A line feed controller 113 responds to line feed data LFD from the master 
controller 112 by delivering a drive pulse to a line feed driver 114 which 
then drives the line feed motor 43 by a required amount in a required 
direction. At the same time, the line feed controller 113 applies a line 
feed busy signal LFB to the master controller 112. A space controller 115 
responsive to space data SPD from the master controller 112 feeds a drive 
pulse to a space driver 116 to drive the space motor 67, thereby moving 
the carriage 57 by a required amount in a required direction. 
Simultaneously, the space controller 115 applies a space busy signal SPB 
to the master controller 112. A hammer controller 117 responsive to hammer 
pressure data HMD from the master controller 112 applies a drive pulse to 
a hammer driver 118 to drive a hammer magnet 60A, which is included in the 
hammer mechanism 60. The hammer magnet 60A in turn causes the hammer 60B 
to strike a type of the type wheel 58 with a required pressure. In the 
meantime, the hammer controller 117 applies a hammer busy signal HMB to 
the master controller 112. 
A ribbon controller 120 responsive to ribbon feed data RBD from the master 
controller 112 applies a drive pulse to a ribbon feed driver 121 to drive 
a ribbon feed motor 122, thereby feeding the ink ribbon 61 by a necessary 
amount. Further, a selection controller 123 responsive to selection data 
SELD from the master controller 112 delivers a drive pulse to a selection 
driver 124 to drive the selection motor 59. The motor 59 then rotates the 
type wheel 58 by a required amount in a required direction so that a type 
to print out desired data is brought into alignment with the hammer 
mechanism 60. The selection controller 123 applies a selection busy signal 
SELB to the master controller 112. 
The operation of the electronic typewriter having the above construction 
will be described with reference also made to FIGS. 8-15B. 
Referring to FIG. 8, responsive to a key input, the ETW controller 100 
determines whether or not the input data is a character code. If it is not 
a character code (inclusive of a character key after the depression of the 
code key 29), the ETW controller 100 sees if the key input is (code key 
29+"L" key) representative of setup/cancel of an automatic uppercase mode. 
If the result of the decision is "YES", the controller 100 decides whether 
or not a flag F.sub.0 which is to be set in an automatic uppercase mode is 
a ONE. If it is not a ONE, that is, if an automatic uppercase mode has not 
been selected, the controller 100 turns the flag F.sub.0 to a ONE to set 
up an automatic uppercase mode and, at the same time, turns a flag F.sub.1 
adapted to see if a character entered is the first letter input after the 
setup of an automatic uppercase mode to a ONE. If the flag F.sub.0 is a 
ONE, meaning that an automatic uppercase mode has been selected, the 
controller 100 resets the flag F.sub.0 to a ZERO to cancel the automatic 
uppercase mode and, at the same time, turns the flag F.sub.1 to a ZERO.

= About this exercise =
Using the text on the electronic typewriter's controllers, answer these:
(a) Which signal does the space controller 115 apply to the master controller 112?
(b) Which motor is driven to feed the ink ribbon 61?
(c) To what value is the flag F.sub.0 reset to cancel the automatic uppercase mode?

= Data under study =
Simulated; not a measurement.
{"formula": "CaIn2", "space_group": "Imma", "property": "orbital make-up of the electronic states", "method": {"name": "r²SCAN, with Löwdin's projections of the states", "program": "our DFT code", "known_error": "In our tests on 61 crystals, our DFT code and VASP agreed within 0.05 eV on a centre and 1 point on a share nine times in ten, but another choice of orbitals often changes a share by 10 to 60% of itself, and typically moves a centre by 0.1 eV, or by 0.3 for an early metal's d and 0.7 for a metal's p."}, "notes": ["Our DFT code projects the states on free atoms' orbitals, made orthogonal by Löwdin's method, and our own script averages over energy, so counts and shares are approximate.", "A shell's centre is the mean energy of the middle 80% of its filled states, over all its element's atoms, and its marks are the means around their 10% and 90% points. Its count includes its share of the bonds, so a formally empty shell has one too.", "Energies are from the Fermi level, and states are counted down to −17 eV. A shell may have gaps between its marks, so its centre is a mean and needn't be a level. Weight in a distant band can pull a mark far out, and the centre too.", "Densities of states are of both spins, and are converged to about 5%, except beside narrow peaks and in dips. Those at the Fermi level are averaged over about 0.1 eV, so beside a steep edge they take in its tail.", "The rest of the states lies in shells that aren't named, such as most elements' outer s, or in no orbital, as between the atoms. Most metals' empty p shells aren't projected on, so their neighbours' counts and shares take in part of that weight.", "The empty d shell of Ca is projected on for the shares, and not for the counts.", "The d shell of Ca is wide enough to take in part of the neighbours' states, so its weight at the Fermi level can be too high.", "These states are calculated without spin–orbit coupling, which would split In 5p."], "caution": "The crystal's structure or ground state is in some doubt; see the notes after the results.", "structure": {"cell": {"a": 4.971, "b": 7.729, "c": 8.531}, "sites": [["Ca", "4e", 0, 0.25, 0.0382], ["In", "8h", 0, 0.0516, 0.6624]], "relaxed_in": "r²SCAN", "starting_structure": "a calculated one from the Alexandria database"}, "values": {"filled_shells": {"In 5s": {"electrons_per_atom": 1.2, "centre_eV": -6.1, "lower_mark_eV": -8.5, "upper_mark_eV": -2.3}, "In 5p": {"electrons_per_atom": 2.5, "centre_eV": -2.8, "lower_mark_eV": -6.7, "upper_mark_eV": -0.7}}, "states_at_the_fermi_level_per_eV_per_atom": 0.35, "mean_states_per_eV_per_atom_in_ranges_from_the_fermi_level": {"−1.5 to 0 eV": 0.37, "−0.3 to 0 eV": 0.31, "0 to 0.3 eV": 0.42, "0 to 1.5 eV": 0.52}, "shares_at_the_fermi_level_percent": {"In 5p": 48, "Ca 3d": 31, "In 5s": 14, "the rest": 7}, "states_at_the_fermi_level_per_eV_per_atom_of_its_element": {"Ca 3d": 0.32, "In 5s": 0.072, "In 5p": 0.25}}, "ground_state": {"method": "r²SCAN", "program": "our DFT code", "energy_above_hull_meV_per_atom": 61, "magnetic_order": "none"}, "notes_on_the_results": {"notes": ["Within 1.5 eV of the Fermi level the density of states, per eV and atom and averaged over about 0.1 eV, is highest (0.65) at the upper end of that range. Within 1.5 eV of the Fermi level it is lowest (0.31) at −0.15 eV.", "The remaining notes are on the crystal's structure and ground state.", "The crystal lies 61 meV per atom above another structure of this formula, one from the Materials Project in space group P6_3/mmc."]}, "run_times": {"this_property": ["Our DFT code, r²SCAN single point with density of states, 2 runs (6 atoms, 8×8×8 k-mesh, 15×15×15 k-mesh for the density of states): 14 to 26 s each on 16 vCPUs.", "Of these, the runs added for the analysis of the shells (methods run: r²SCAN) used 3.7 vCPU-minutes.", "Of these, the runs added for the analysis of the Fermi level (methods run: r²SCAN) used 6.9 vCPU-minutes.", "A calculation may also rest on runs that weren't added for it."]}}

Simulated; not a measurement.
{"formula": "NaCmI4", "space_group": "P-1", "property": "orbital make-up of the electronic states", "method": {"name": "r²SCAN+rVV10, with Löwdin's projections of the states", "program": "our DFT code", "known_error": "In our tests on 61 crystals, our DFT code and VASP agreed within 0.05 eV on a centre and 1 point on a share nine times in ten, but another choice of orbitals often changes a share by 10 to 60% of itself, and typically moves a centre by 0.1 eV, or by 0.3 for an early metal's d and 0.7 for a metal's p."}, "notes": ["Our DFT code projects the states on free atoms' orbitals, made orthogonal by Löwdin's method, and our own script averages over energy, so counts and shares are approximate.", "A shell's centre is the mean energy of the middle 80% of its filled states, over all its element's atoms, and its marks are the means around their 10% and 90% points. Its count includes its share of the bonds, so a formally empty shell has one too.", "Energies are from the valence-band top, and states are counted down to −12 eV, or −17 for Cm 6d and I 5p. A shell may have gaps between its marks, so its centre is a mean and needn't be a level. Weight in a distant band can pull a mark far out, and the centre too.", "In reality the 5f states of Cm are much changed by spin–orbit coupling and by correlation, which are left out, so their figures are only a rough guide.", "The shares of the highest filled and the lowest empty state are means over any states that are degenerate with them. Those within 0.3 eV can differ, since a flatter band nearby can outweigh that state.", "The rest of the states lies in shells that aren't named, such as most elements' outer s, or in no orbital, as between the atoms. Most metals' empty p shells aren't projected on, so their neighbours' counts and shares take in part of that weight.", "The d shell of Cm is wide enough to take in part of the neighbours' states, so its weight in the filled states can be too high.", "These states are calculated without spin–orbit coupling, which would split I 5p.", "The remaining notes are on the crystal's structure and ground state.", "Nearly all the compounds of Cm from which the hull is built are copies of like elements' compounds, so a missing competing phase is likelier than usual.", "The gap of a halide in r²SCAN+rVV10 is typically 25 to 35% too narrow, by our tests.", "With spin–orbit coupling a gap in r²SCAN+rVV10 is usually too narrow, so it needn't be nearer the real one than the gap without.", "r²SCAN+rVV10 can choose the wrong magnetic order, or give one to a crystal that really has none."], "caution": "The crystal's structure or ground state is in some doubt; see the notes after the results.", "values": {"filled_shells": {"Cm 6d": {"electrons_per_atom": 1.9, "centre_eV": null, "lower_mark_eV": null, "upper_mark_eV": -0.8}, "Cm 5f": {"electrons_per_atom": 7.1, "centre_eV": -2.83, "lower_mark_eV": -3.0, "upper_mark_eV": -2.3}, "I 5p": {"electrons_per_atom": 5.4, "centre_eV": -1.47, "lower_mark_eV": -2.9, "upper_mark_eV": -0.3}}, "shares_within_0.3_eV_of_the_valence_band_top_percent": {"I 5p": 95, "Cm 5f": 2, "Cm 6d": 2, "the rest": 1}, "shares_within_0.3_eV_of_the_conduction_band_bottom_percent": {"Cm 5f": 95, "I 5p": 2, "Cm 6d": 1, "the rest": 2}, "shares_of_the_highest_filled_state_percent": {"I 5p": 96, "Cm 5f": 3, "the rest": 1}, "shares_of_the_lowest_empty_state_percent": {"Cm 5f": 98, "the rest": 2}}, "structure": {"cell": {"a": 7.399, "b": 7.727, "c": 7.999, "alpha": 91.46, "beta": 87.79, "gamma": 80.71}, "sites": [["Na", "2i", 0.2249, 0.162, 0.0648], ["Cm", "2i", 0.2062, 0.6943, 0.44], ["I", "2i", 0.0596, 0.5139, 0.7582], ["I", "2i", 0.0999, 0.0119, 0.7115], ["I", "2i", 0.4049, 0.7653, 0.116], ["I", "2i", 0.4245, 0.2975, 0.3883]], "relaxed_in": "r²SCAN+rVV10", "starting_structure": "a guess, made by putting other elements into another crystal's structure, with its cell estimated from like compounds, by learned potentials and a fit to DFT's volumes"}, "ground_state": {"method": "r²SCAN+rVV10", "program": "our DFT code", "energy_above_hull_meV_per_atom": 37, "magnetic_order": "antiferromagnetic"}, "notes_on_the_results": {"notes": ["Part of Cm 6d lies far down, among the s bands, which pull its lower mark down to −11.5 eV, and can pull its centre too, which comes out at −3.04 eV, so neither is given as a value.", "The remaining notes are on the crystal's structure and ground state.", "The ground state's band edges weren't searched for again with spin–orbit coupling, so its gap with that may be too wide."]}, "run_times": {"this_property": ["Our DFT code, r²SCAN+rVV10 single point with density of states (24 atoms, 48 k-points, 224-point k-mesh for the density of states, spin-polarised): 6.8 min on 16 vCPUs (Intel Xeon)."]}}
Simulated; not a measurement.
{"material": "amorphous Si₅₉P₂₄Sr₁₇ oxide", "family": "silicate glasses and oxynitrides", "design": {"base": "Si", "second": "P", "second_percent": 24, "third": "Sr", "third_percent": 17, "fourth": null, "fourth_percent": 0, "nitrogen": 0}, "nominal_atomic_percent": {"O": 66.1, "P": 8.14, "Si": 20.0, "Sr": 5.76}, "method": "The learned potential PET-MAD-S 1.6 cooled 6 melts of about 100 atoms (starting temperature 4100 to 4400 K) at 90 to 96 K/ps, with its pressure corrected to DFT's, to 45% of their starting temperature, and then to 300 K in a few ps. r²SCAN+rVV10 then relaxed each glass's atoms and volume at 0 K. Springs kept the hot anions from pairing. So fast a quench leaves more disorder than a real glass has, and the composition may really crystallise or unmix. VASP then calculated the cells in r²SCAN+rVV10 at one k-point, without spin. A cell counts as relaxed if no force is over 0.15 eV/Å. A learned potential proposes how the ions follow a strain or a field, and directions in which it slides are pinned. That can leave one cell's modulus a fifth too high. The moduli are Voigt's averages, an upper bound. Neighbours are counted within 1.32 times the cation's usual distance to its three nearest anions, and their means are over the cations. The mean bond length averages each kind of bond's median. The formation energy is from the elements' crystals and molecules, whose runs had their own cutoff and k-meshes, with no correction. The electrons' responses are plain r²SCAN's. The spectrum is of independent electrons on a finer mesh, with the empty bands raised by HSE06's shift. Tauc's line is fitted where α is 30,000 to 200,000 per cm, and no gap is given where it ends well below the cells' lowest transitions. The index is at 633 nm, from ε∞ in a finite field, with that spectrum's dispersion.", "check_against_measurements": {"summary": "Against measurements on dense films and bulk glasses of oxides and oxynitrides, this method's mean error, and its root-mean-square error in a change, were: density 1% low and 5% (45 cases); Young's modulus 18% low and 21% (29 cases); index 1% high and 3% (34 cases); dielectric constant κ 3% low and 37% (76 cases); Tauc gap 13% low and 23% (31 cases, and 1 with no value). Over amorphous materials of all sorts, they were 1% high and 2% for 50 bond lengths, and 1% high and 13% for 53 coordination numbers. No formation energy or thermal conductivity was compared.", "properties": {"density": {"bar": "met", "least_change_taken_as_resolved": "12%"}, "Young's modulus": {"bar": "missed, with an error in a change of 21% (23% among films), against a bar of 11% and 64% for predicting no change", "least_change_taken_as_resolved": "26%"}, "refractive index": {"bar": "missed, with an error in a change of 4.1% among films, against a bar of 3.5% and 19% for predicting no change", "least_change_taken_as_resolved": "7%"}, "dielectric constant κ": {"bar": "missed, with an error in a change of 37% (45% among films), against a bar of 15% and 90% for predicting no change", "least_change_taken_as_resolved": "57%"}, "Tauc gap": {"bar": "missed, with an error in a change of 23%, against a bar of 9% and 39% for predicting no change", "least_change_taken_as_resolved": "26%"}, "mean bond length": {"bar": "missed, with an error in a change of 2.7% among films, against a bar of 2% and 22% for predicting no change", "least_change_taken_as_resolved": "4%"}, "mean coordination number": {"bar": "missed, with an error in a change of 13% (15% among films), against a bar of 10% and 69% for predicting no change", "least_change_taken_as_resolved": "17%"}}}, "density_g_per_cm3": {"mean": 2.705, "standard_error": 0.024, "cells": 6}, "youngs_modulus_gpa": {"mean": 48.054, "standard_error": 2.746, "cells": 6}, "refractive_index": {"mean": 1.519, "standard_error": 0.008, "cells": 4}, "static_dielectric_constant": {"mean": 5.352, "standard_error": 0.11, "cells": 4}, "tauc_gap_ev": {"mean": 7.096, "standard_error": 0.083, "cells": 4}, "mean_coordination": {"mean": 4.468, "standard_error": 0.034, "cells": 6}, "mean_bond_length_angstrom": {"mean": 1.849, "standard_error": 0.009, "cells": 6}, "formation_energy_ev_per_atom": {"mean": -2.876, "standard_error": 0.006, "cells": 6}, "reuss_lower_bound_on_youngs_modulus_gpa": 36.863, "neighbours": {"O": {"P": {"number": 0.486, "median_distance_angstrom": 1.552}, "Si": {"number": 1.228, "median_distance_angstrom": 1.624}, "Sr": {"number": 0.582, "median_distance_angstrom": 2.571}}, "P": {"O": {"number": 4.0, "median_distance_angstrom": 1.552}}, "Si": {"O": {"number": 4.042, "median_distance_angstrom": 1.624}}, "Sr": {"O": {"number": 6.571, "median_distance_angstrom": 2.571}}}, "spectrum": {"note": "Near and below the gap it includes the defect states that so fast a quench leaves.", "photon_energy_ev": [6.1, 6.6, 7.1, 7.6, 8.1, 8.6, 9.1, 9.6, 10.1], "epsilon_2": [0.009, 0.027, 0.057, 0.099, 0.196, 0.38, 0.643, 1.014, 1.412]}, "notes_on_the_results": {"remarks": ["HSE06's highest filled and lowest empty levels at Γ, which may be a defect's, lie 5.69, 5.77, 5.76, 5.85 eV apart in the cells. It puts the six levels on each side of the gap 1.08 eV further apart, on average, than r²SCAN does.", "Tauc's line is fitted to the cells' mean r²SCAN spectrum of independent electrons, raised by that much, where α is 30,000 to 200,000 cm⁻¹. α first reaches 10,000 cm⁻¹ at 6.95 eV and 100,000 cm⁻¹ at 8.70 eV.", "The cells' own indices are 1.526, 1.515, 1.537, 1.497, and those cells' mean density is 2.692 g/cm³."]}, "run_times": ["melt and quench on the learned potential PET-MAD-S 1.6 (with VASP's single points, to correct its pressure), 6 runs (98 to 100 atoms): 4,084 to 10,795 s each on 4 vCPUs (AMD EPYC, Intel Xeon).", "r²SCAN+rVV10 relaxation in VASP, 6 runs (98 to 100 atoms): 419 to 1,974 s each on 16 vCPUs (AMD EPYC, Intel Xeon).", "r²SCAN response to a field in VASP, 4 runs (98 to 100 atoms): 1,493 to 2,722 s each on 16 vCPUs (AMD EPYC, Intel Xeon).", "r²SCAN response to a field in VASP (again, by damped steps, as the Born charges had missed their sum rule), 4 runs (98 to 100 atoms): 971 to 3,324 s each on 16 vCPUs (AMD EPYC, Intel Xeon).", "r²SCAN+rVV10 force constants in VASP, 4 runs (98 to 100 atoms): 445 to 731 s each on 16 vCPUs (AMD EPYC, Intel Xeon).", "r²SCAN+rVV10 elastic constants in VASP, 6 runs (98 to 100 atoms): 841 to 1,601 s each on 16 vCPUs (AMD EPYC, Intel Xeon).", "HSE06 levels in VASP, 4 runs (98 to 100 atoms): 143 to 231 s each on 16 vCPUs (AMD EPYC, Intel Xeon).", "r²SCAN optical spectrum in VASP, 4 runs (98 to 100 atoms): 611 to 841 s each on 16 vCPUs (AMD EPYC)."]}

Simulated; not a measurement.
{"formula": "CeCu3Mn4O12", "space_group": "Im-3", "property": "relaxed structure and formation energy", "method": {"name": "r²SCAN+U (U = 1 eV on Ce and 1.7 eV on Mn)", "program": "dft", "known_error": "On oxides and halides of Ce and uranium in our tests, it missed measured formation enthalpies by 0.04 eV per atom on average."}, "notes": ["A learned potential took the relaxation's first steps, and DFT finished it. No distortion of lower symmetry was looked for, except any that an order of spins or orbitals brings, so the crystal may be unstable against one.", "The hull is built from a list of measured and predicted phases of these elements, in the same method. Most of those were relaxed by a learned potential and then loosely by DFT, which in a few left the potential's cell as it was.", "The energies of the metals with a U, and of O₂, F₂ and Cl₂, each have a shift that is fitted to measured formation enthalpies.", "The states at the Fermi level are averaged over about 0.1 eV.", "The formation energy is relative to Ce's fitted energy, fcc Cu, Mn's fitted energy and O₂'s fitted energy.", "Our list of phases has no other structure of this formula, so none was compared.", "r²SCAN binds monovalent Cu in oxides too weakly against divalent Cu and the metal, by about 0.1 eV for each Cu atom in our test against measurement. So it makes Cu₂O unstable against CuO and Cu, though the real one is stable.", "r²SCAN+U can choose the wrong magnetic order, or give one to a crystal that really has none."], "caution": "Some of these results are doubtful; see the notes after them.", "values": {"formation_energy_eV_per_atom": -1.88, "energy_above_hull_meV_per_atom": 0, "band_gap_eV": 0.0, "states_at_fermi_level_per_eV_per_atom": 0.21, "unenhanced_sommerfeld_coefficient_mJ_per_K2_per_mol_of_atoms": 0.49, "density_g_per_cm3": 6.28, "volume_Å3_per_atom": 9.82, "magnetic_order": "ferrimagnetic", "kind_of_order_is_decided_in_this_method": true, "net_moment_μB_per_formula_unit": 11.0, "dimensions_of_bonding": 3, "is_polar": false, "nearest_neighbours_Å": {"Mn–O": 1.94, "Cu–O": 1.96, "Ce–O": 2.53}, "neighbours": {"Ce": "12 O at 2.53 Å [CeO₁₂ icosahedron]", "Cu": "8 O (4 at 1.96 and 4 at 2.80 Å) [CuO₄ square, angles 82 to 98°; 4 more O at 3.22 Å]", "Mn": "6 O at 1.94 Å [MnO₆ octahedron]", "O": "2 Mn at 1.94 Å, 2 Cu at 1.96 and 2.80 Å and 1 Ce at 2.53 Å"}, "shortest_distances_of_other_pairs_Å": {"Ce–Mn": 3.17, "Cu–Mn": 3.17, "Ce–Cu": 3.66, "Cu–Cu": 3.66, "Mn–Mn": 3.66}, "lowest_mixture_of_other_formulas": [{"formula": "CuMn4O8", "space_group": "Pmn2_1", "share_of_atoms": 0.65, "formation_energy_eV_per_atom": -1.756, "structure_is_from": "our own calculations"}, {"formula": "CuO", "space_group": "C2/c", "share_of_atoms": 0.2, "formation_energy_eV_per_atom": -0.845, "structure_is_from": "the Materials Project"}, {"formula": "CeO2", "space_group": "Fm-3m", "share_of_atoms": 0.15, "formation_energy_eV_per_atom": -3.768, "structure_is_from": "the Materials Project"}], "energy_above_that_mixture_meV_per_atom": -4}, "structure": {"cell": {"a": 7.323}, "sites": [["Ce", "2a", 0, 0, 0], ["Cu", "6b", 0, 0.5, 0.5], ["Mn", "8c", 0.25, 0.25, 0.25], ["O", "24g", 0, 0.1758, 0.2978]], "relaxed_in": "r²SCAN+U (U = 1 eV on Ce and 1.7 eV on Mn)", "before_relaxation": {"source": "a calculated one from the Materials Project", "space_group": "Im-3", "cell": {"a": 7.432}, "sites": [["Ce", "2a", 0, 0, 0], ["Cu", "6b", 0, 0.5, 0.5], ["Mn", "8c", 0.25, 0.25, 0.25], ["O", "24g", 0, 0.1746, 0.2976]]}}, "notes_on_the_results": {"notes": ["The relaxed crystal is itself among the listed phases, one from the Materials Project, and the Materials Project or the COD lists a sample in its space group.", "The Mn ions lie on a symmetry axis and, by a rough count from the net moment, may have their d level partly filled, and no run started from a Jahn–Teller distortion that alternates from ion to ion. So r²SCAN+U could have missed a gap that needs such a distortion, or an order of the orbitals or charges.", "Occupations of the f and d shells' natural orbitals, out of 1 for each spin, with U = 1 eV on Ce and 1.7 eV on Mn: Ce, majority 0.12 × 3, 0.03 × 3, 0.02 and minority 0.11 × 3, 0.02, 0.01 × 3; Mn, majority 0.99 × 3, 0.63 × 2 and minority 0.24 × 2, 0.11, 0.09 × 2.", "The electrons with a U may settle in several states, and this is the lowest that a search found in this cell.", "The crystal comes out as a metal with its U, which suits insulators: a U favours moments, and an order of charges or orbitals that would open a gap can be missed."]}, "run_times": {"relaxation_and_ground_state": ["r²SCAN+U single point, 14 runs (20 atoms, spin-polarised): from 12 s (3×3×3 k-mesh, light settings) to 78 s (4×4×4 k-mesh) on 4 vCPUs (AMD EPYC), summing to 9.2 min.", "r²SCAN+U single point, 14 runs (spin-polarised): from 36 s (20 atoms, 8×8×8 k-mesh) to 4.1 min (40 atoms, 108 k-points, light settings) on 16 vCPUs (AMD EPYC), summing to 24 min.", "r²SCAN+U search for the lowest filling of the orbitals, 2 runs (20 atoms, 3×3×3 k-mesh, spin-polarised, light settings): 16 s to 6.8 min each on 4 vCPUs (AMD EPYC).", "r²SCAN+U relaxation, 3 runs (20 atoms, 6×6×6 k-mesh, spin-polarised): from 65 s (5 steps) to 3.5 min (7 steps) on 16 vCPUs (AMD EPYC), summing to 5.8 min.", "r²SCAN+U single point with band energies, 3 runs (20 atoms, 8×8×8 k-mesh, spin-polarised): from 42 s (bands at 14 k-points) to 67 s (bands at 90 k-points) on 16 vCPUs (AMD EPYC), summing to 2.7 min.", "Together these used 9.8 vCPU-hours."]}}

= Solution for this task =
(a) The space busy signal SPB.
(b) The ribbon feed motor 122.
(c) ZERO.